* _YOUR TASK_
Collect every line of the records below that contains the word "center".

Start of Block

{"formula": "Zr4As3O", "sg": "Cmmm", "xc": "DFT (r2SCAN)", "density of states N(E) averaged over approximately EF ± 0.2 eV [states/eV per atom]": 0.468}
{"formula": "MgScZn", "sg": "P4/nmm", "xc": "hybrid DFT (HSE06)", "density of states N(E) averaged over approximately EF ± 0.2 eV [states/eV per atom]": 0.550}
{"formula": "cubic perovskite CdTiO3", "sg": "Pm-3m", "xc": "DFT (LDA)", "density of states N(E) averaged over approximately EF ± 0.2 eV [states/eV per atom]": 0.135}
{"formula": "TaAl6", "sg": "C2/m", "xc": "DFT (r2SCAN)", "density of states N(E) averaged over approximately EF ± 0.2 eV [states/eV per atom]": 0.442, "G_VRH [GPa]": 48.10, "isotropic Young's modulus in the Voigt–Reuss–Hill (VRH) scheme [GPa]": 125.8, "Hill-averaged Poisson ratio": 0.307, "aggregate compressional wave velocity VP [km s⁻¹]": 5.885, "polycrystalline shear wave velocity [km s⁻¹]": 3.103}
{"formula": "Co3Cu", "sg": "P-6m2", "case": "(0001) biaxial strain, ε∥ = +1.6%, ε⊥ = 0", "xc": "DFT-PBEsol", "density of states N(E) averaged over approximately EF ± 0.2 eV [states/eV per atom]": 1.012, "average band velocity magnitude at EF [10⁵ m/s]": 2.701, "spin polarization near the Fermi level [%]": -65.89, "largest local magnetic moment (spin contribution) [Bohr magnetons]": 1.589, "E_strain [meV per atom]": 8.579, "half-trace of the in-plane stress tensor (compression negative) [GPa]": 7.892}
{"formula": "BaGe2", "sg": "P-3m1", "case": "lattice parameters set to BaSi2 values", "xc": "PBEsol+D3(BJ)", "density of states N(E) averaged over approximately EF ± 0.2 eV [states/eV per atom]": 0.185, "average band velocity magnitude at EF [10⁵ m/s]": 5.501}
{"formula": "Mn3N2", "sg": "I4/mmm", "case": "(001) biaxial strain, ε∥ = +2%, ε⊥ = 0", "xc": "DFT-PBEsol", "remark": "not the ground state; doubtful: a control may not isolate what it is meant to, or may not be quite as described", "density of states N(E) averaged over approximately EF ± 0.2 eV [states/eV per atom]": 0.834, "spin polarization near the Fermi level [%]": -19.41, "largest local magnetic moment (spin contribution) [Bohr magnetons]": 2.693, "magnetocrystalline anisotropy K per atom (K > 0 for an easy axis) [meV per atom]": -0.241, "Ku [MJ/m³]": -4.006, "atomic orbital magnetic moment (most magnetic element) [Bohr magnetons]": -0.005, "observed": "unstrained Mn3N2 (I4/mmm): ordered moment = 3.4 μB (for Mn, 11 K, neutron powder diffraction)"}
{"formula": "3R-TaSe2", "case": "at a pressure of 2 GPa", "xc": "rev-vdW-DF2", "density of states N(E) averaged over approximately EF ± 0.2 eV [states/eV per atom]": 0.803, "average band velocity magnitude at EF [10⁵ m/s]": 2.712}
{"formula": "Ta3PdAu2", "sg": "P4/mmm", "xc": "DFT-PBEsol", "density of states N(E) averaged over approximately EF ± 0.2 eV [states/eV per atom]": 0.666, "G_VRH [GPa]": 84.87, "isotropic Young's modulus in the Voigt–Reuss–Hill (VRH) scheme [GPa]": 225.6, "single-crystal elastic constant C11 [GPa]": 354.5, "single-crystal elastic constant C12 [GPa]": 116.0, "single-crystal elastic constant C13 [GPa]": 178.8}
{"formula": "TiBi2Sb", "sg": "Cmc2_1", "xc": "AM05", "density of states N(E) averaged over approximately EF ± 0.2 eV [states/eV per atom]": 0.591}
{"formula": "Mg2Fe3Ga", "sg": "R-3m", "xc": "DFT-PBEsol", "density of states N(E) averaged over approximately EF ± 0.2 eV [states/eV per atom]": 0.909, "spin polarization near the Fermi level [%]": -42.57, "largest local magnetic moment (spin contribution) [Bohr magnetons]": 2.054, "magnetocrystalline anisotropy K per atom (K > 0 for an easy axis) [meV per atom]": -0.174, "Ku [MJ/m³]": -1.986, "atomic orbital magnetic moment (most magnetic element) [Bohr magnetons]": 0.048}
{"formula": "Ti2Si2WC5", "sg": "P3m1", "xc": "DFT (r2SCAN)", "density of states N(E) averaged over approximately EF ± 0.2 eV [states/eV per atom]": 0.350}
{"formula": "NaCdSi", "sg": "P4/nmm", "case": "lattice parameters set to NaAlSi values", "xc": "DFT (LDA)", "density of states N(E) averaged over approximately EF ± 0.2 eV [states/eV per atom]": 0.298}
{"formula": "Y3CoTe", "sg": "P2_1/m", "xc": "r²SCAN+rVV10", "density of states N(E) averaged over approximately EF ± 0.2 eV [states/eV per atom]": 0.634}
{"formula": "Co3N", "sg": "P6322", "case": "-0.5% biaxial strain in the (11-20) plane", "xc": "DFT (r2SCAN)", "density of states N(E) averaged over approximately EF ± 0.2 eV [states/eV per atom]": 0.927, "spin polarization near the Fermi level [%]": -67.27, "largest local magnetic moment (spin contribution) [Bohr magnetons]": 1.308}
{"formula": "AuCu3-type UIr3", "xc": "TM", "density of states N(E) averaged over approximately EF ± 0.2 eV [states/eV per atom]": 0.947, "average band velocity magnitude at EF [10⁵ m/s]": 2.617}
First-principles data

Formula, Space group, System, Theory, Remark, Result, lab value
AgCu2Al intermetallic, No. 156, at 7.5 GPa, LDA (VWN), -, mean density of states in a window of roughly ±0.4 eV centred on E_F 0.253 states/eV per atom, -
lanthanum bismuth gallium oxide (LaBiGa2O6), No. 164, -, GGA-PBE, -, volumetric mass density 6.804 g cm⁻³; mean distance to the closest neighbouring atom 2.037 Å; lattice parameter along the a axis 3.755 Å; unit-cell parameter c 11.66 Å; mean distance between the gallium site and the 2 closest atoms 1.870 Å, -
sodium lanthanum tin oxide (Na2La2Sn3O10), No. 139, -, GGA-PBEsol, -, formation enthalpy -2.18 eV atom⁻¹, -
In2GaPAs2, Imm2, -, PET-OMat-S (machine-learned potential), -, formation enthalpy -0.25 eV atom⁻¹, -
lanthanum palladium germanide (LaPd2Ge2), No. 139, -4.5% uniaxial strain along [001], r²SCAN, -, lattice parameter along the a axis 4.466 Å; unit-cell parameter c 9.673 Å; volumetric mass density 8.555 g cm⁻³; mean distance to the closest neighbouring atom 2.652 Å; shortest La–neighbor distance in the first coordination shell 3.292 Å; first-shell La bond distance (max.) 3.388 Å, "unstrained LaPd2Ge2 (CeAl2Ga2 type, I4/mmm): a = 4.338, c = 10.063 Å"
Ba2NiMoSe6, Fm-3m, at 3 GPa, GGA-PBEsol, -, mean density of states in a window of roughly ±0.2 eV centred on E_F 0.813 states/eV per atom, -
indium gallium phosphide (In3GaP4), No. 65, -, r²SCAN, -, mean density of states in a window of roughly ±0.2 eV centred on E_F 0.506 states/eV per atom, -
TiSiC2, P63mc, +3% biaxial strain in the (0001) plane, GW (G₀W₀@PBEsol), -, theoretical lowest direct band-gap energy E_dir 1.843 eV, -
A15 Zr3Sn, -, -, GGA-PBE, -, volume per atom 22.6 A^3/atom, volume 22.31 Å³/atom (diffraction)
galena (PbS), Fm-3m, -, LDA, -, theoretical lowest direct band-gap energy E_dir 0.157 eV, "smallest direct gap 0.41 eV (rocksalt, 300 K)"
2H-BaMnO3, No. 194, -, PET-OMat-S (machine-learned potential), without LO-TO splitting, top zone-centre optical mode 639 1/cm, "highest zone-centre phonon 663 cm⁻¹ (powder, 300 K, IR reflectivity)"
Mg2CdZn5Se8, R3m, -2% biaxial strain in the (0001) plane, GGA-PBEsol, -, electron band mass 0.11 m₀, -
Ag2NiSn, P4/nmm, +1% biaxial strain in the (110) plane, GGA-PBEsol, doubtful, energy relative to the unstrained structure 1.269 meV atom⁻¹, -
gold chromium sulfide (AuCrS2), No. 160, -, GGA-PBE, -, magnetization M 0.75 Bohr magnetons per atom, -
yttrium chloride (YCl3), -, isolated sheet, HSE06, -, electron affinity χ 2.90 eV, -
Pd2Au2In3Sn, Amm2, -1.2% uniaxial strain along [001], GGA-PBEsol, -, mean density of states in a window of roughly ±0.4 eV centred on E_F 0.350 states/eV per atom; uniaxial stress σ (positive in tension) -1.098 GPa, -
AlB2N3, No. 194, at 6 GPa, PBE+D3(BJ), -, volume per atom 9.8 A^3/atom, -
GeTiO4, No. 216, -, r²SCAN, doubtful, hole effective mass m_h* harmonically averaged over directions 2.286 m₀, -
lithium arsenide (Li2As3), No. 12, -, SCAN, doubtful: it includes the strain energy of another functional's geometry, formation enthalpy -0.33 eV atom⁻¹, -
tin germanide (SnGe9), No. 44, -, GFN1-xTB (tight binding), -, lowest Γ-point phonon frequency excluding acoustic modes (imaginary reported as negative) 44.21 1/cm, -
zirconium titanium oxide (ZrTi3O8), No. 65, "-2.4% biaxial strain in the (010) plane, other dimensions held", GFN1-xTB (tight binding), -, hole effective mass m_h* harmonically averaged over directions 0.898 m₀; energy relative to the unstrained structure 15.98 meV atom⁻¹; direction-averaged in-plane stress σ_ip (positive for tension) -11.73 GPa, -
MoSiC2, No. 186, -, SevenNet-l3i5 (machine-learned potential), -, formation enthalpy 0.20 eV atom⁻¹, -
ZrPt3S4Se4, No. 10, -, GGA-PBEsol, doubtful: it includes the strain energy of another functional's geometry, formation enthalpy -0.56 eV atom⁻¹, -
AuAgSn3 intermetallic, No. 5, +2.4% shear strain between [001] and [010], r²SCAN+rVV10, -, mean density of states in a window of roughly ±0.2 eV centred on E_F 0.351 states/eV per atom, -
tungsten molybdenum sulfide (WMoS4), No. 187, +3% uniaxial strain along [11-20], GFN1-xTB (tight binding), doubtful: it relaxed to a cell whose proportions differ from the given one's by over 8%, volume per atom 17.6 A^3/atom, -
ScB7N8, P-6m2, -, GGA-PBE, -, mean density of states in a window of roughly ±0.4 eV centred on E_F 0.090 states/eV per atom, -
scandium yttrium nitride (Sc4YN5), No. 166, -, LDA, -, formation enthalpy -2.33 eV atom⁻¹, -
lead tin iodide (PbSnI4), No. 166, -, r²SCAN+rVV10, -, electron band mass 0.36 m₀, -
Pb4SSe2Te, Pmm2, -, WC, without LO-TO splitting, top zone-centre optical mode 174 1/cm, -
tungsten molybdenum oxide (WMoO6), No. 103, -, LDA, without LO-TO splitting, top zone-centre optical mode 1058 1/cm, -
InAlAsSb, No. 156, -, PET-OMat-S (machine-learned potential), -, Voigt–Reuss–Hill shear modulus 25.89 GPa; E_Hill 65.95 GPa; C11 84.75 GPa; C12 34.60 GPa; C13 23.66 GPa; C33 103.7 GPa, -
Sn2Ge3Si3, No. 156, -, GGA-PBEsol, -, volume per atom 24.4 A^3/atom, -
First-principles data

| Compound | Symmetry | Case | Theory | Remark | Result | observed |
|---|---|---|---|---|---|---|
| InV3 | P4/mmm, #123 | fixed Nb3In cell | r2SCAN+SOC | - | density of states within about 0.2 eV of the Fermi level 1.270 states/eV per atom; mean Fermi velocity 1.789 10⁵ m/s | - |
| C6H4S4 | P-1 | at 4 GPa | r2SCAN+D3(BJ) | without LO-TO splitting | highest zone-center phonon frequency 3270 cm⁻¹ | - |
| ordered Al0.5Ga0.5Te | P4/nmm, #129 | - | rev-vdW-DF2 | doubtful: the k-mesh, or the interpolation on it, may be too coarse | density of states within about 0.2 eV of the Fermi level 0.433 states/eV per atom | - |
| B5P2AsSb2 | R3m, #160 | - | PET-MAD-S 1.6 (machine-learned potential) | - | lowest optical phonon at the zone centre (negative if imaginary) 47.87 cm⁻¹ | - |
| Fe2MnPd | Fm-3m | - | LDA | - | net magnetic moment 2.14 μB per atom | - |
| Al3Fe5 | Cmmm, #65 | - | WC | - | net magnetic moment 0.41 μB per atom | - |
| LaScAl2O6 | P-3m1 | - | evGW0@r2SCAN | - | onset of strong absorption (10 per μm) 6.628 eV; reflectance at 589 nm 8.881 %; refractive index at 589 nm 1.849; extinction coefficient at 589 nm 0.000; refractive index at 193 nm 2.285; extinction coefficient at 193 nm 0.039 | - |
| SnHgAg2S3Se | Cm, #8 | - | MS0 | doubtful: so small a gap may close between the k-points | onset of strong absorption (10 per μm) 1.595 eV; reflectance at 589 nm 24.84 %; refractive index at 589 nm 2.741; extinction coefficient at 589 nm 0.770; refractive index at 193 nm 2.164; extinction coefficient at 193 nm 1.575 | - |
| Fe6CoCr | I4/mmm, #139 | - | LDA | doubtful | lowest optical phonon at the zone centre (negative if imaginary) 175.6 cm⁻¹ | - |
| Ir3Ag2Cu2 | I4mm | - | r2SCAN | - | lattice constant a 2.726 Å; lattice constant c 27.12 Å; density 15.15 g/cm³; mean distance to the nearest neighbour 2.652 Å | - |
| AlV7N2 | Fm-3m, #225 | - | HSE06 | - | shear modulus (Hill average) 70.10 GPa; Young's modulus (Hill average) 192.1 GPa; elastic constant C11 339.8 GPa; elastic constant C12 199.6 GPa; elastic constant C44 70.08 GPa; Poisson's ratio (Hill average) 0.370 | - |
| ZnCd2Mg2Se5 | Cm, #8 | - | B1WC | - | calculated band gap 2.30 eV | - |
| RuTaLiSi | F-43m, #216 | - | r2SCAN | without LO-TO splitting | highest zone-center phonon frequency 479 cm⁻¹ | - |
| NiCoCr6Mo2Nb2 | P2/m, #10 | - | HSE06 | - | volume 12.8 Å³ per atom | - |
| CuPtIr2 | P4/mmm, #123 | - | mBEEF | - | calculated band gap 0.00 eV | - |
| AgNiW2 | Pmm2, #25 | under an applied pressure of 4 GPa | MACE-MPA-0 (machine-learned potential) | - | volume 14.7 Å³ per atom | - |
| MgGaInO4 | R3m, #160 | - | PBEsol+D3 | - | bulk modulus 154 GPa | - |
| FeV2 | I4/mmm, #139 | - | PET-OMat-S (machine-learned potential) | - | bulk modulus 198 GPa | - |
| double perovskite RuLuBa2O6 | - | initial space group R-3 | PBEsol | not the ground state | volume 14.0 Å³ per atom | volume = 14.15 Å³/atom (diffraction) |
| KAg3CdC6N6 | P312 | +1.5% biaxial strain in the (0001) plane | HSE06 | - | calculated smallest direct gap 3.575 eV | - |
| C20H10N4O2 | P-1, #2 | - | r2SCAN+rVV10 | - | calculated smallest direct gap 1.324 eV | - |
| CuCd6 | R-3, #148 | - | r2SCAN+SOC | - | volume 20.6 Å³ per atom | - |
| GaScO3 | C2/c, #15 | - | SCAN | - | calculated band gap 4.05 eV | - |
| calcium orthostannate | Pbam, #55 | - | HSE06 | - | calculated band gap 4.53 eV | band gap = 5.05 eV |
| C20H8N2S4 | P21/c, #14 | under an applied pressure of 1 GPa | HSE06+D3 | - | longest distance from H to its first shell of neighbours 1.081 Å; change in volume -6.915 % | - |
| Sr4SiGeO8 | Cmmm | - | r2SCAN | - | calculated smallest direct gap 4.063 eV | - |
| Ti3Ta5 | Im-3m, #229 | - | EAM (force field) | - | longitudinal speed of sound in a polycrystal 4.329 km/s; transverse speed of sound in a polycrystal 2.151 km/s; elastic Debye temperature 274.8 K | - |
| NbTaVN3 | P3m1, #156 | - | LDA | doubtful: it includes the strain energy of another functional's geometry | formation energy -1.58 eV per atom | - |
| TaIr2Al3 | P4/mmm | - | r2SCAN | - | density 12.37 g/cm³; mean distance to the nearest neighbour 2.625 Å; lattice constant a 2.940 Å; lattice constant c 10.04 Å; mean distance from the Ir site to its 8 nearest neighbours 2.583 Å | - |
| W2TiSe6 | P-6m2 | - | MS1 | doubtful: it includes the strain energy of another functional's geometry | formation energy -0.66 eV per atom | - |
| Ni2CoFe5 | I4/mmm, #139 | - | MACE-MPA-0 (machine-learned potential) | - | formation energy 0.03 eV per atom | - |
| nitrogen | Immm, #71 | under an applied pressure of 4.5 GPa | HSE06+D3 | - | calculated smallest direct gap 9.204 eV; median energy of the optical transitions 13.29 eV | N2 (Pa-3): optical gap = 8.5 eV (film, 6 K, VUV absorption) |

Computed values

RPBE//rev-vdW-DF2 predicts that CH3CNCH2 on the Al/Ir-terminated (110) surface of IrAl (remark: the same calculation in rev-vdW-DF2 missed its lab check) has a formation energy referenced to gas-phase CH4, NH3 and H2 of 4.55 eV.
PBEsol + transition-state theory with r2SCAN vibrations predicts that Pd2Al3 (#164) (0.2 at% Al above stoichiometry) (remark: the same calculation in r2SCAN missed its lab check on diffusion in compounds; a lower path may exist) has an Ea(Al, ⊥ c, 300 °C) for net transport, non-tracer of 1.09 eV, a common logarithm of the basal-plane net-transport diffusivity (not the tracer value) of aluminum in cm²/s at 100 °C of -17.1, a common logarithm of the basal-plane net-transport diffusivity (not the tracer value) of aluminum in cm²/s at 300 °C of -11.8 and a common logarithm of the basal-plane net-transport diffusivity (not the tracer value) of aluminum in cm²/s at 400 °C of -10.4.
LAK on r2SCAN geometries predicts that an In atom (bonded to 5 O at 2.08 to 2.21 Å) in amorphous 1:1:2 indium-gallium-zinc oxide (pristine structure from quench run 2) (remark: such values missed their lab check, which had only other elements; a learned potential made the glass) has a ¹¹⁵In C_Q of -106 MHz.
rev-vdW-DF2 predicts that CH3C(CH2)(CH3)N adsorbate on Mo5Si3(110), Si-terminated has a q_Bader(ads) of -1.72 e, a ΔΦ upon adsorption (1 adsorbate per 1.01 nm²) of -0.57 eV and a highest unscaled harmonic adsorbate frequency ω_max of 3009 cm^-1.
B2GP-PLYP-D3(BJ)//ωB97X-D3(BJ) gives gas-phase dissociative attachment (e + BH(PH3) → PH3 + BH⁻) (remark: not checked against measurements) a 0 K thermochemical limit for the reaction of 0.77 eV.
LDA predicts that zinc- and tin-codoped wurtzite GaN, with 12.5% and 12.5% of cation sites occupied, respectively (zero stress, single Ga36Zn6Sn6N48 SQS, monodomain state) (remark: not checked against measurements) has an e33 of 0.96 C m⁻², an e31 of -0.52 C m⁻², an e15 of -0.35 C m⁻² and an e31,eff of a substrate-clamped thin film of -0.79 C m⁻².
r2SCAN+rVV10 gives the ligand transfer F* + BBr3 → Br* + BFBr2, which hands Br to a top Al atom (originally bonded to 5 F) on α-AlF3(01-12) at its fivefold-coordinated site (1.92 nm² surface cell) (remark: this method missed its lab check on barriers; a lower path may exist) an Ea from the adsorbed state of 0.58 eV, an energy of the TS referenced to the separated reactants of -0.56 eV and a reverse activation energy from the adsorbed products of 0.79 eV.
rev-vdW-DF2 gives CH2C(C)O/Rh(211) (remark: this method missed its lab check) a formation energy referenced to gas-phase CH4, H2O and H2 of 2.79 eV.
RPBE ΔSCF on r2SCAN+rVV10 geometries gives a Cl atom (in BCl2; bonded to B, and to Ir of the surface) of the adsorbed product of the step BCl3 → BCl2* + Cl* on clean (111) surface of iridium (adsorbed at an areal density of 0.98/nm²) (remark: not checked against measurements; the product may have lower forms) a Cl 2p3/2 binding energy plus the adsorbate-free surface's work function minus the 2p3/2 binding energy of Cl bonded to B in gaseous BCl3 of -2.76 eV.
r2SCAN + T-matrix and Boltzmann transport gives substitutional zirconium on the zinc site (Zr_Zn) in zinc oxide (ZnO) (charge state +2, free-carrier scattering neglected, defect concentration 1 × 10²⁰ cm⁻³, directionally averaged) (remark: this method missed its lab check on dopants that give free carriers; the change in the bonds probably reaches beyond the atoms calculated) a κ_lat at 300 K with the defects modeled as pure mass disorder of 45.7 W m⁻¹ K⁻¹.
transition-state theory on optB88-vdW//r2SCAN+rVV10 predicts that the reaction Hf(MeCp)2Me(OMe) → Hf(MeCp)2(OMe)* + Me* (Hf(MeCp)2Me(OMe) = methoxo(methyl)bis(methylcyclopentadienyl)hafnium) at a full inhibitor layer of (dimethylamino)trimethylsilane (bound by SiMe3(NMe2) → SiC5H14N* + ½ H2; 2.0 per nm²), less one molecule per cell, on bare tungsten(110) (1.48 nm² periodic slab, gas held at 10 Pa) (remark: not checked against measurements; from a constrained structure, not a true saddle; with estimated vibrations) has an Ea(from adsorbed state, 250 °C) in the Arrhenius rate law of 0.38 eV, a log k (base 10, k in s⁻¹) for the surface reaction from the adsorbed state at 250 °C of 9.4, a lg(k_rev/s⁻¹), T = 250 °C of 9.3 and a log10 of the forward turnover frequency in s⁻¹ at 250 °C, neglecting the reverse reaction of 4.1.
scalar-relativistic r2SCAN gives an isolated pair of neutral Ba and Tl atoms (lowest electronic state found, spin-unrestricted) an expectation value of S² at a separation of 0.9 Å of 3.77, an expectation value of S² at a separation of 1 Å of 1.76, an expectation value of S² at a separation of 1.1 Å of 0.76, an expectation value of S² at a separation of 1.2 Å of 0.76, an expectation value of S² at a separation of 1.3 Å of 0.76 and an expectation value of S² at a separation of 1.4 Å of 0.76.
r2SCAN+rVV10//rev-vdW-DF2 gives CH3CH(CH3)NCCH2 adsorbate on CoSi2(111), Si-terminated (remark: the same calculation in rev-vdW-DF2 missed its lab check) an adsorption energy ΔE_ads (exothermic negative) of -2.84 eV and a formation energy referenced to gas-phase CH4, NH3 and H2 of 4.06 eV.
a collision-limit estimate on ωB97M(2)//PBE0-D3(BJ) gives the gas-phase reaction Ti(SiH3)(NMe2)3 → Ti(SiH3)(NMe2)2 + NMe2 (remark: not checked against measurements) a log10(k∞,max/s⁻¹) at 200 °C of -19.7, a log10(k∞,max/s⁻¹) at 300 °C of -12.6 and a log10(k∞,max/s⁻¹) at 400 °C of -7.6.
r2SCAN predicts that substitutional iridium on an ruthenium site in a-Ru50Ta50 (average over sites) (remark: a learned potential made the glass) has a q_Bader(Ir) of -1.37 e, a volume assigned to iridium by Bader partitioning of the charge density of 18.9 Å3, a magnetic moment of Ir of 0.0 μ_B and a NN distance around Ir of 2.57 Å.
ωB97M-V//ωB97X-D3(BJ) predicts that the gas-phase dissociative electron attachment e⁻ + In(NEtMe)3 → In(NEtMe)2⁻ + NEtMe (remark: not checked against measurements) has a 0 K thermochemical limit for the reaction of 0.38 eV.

End of Block

* _YOUR RESPONSE_
| C6H4S4 | P-1 | at 4 GPa | r2SCAN+D3(BJ) | without LO-TO splitting | highest zone-center phonon frequency 3270 cm⁻¹ | - |
| RuTaLiSi | F-43m, #216 | - | r2SCAN | without LO-TO splitting | highest zone-center phonon frequency 479 cm⁻¹ | - |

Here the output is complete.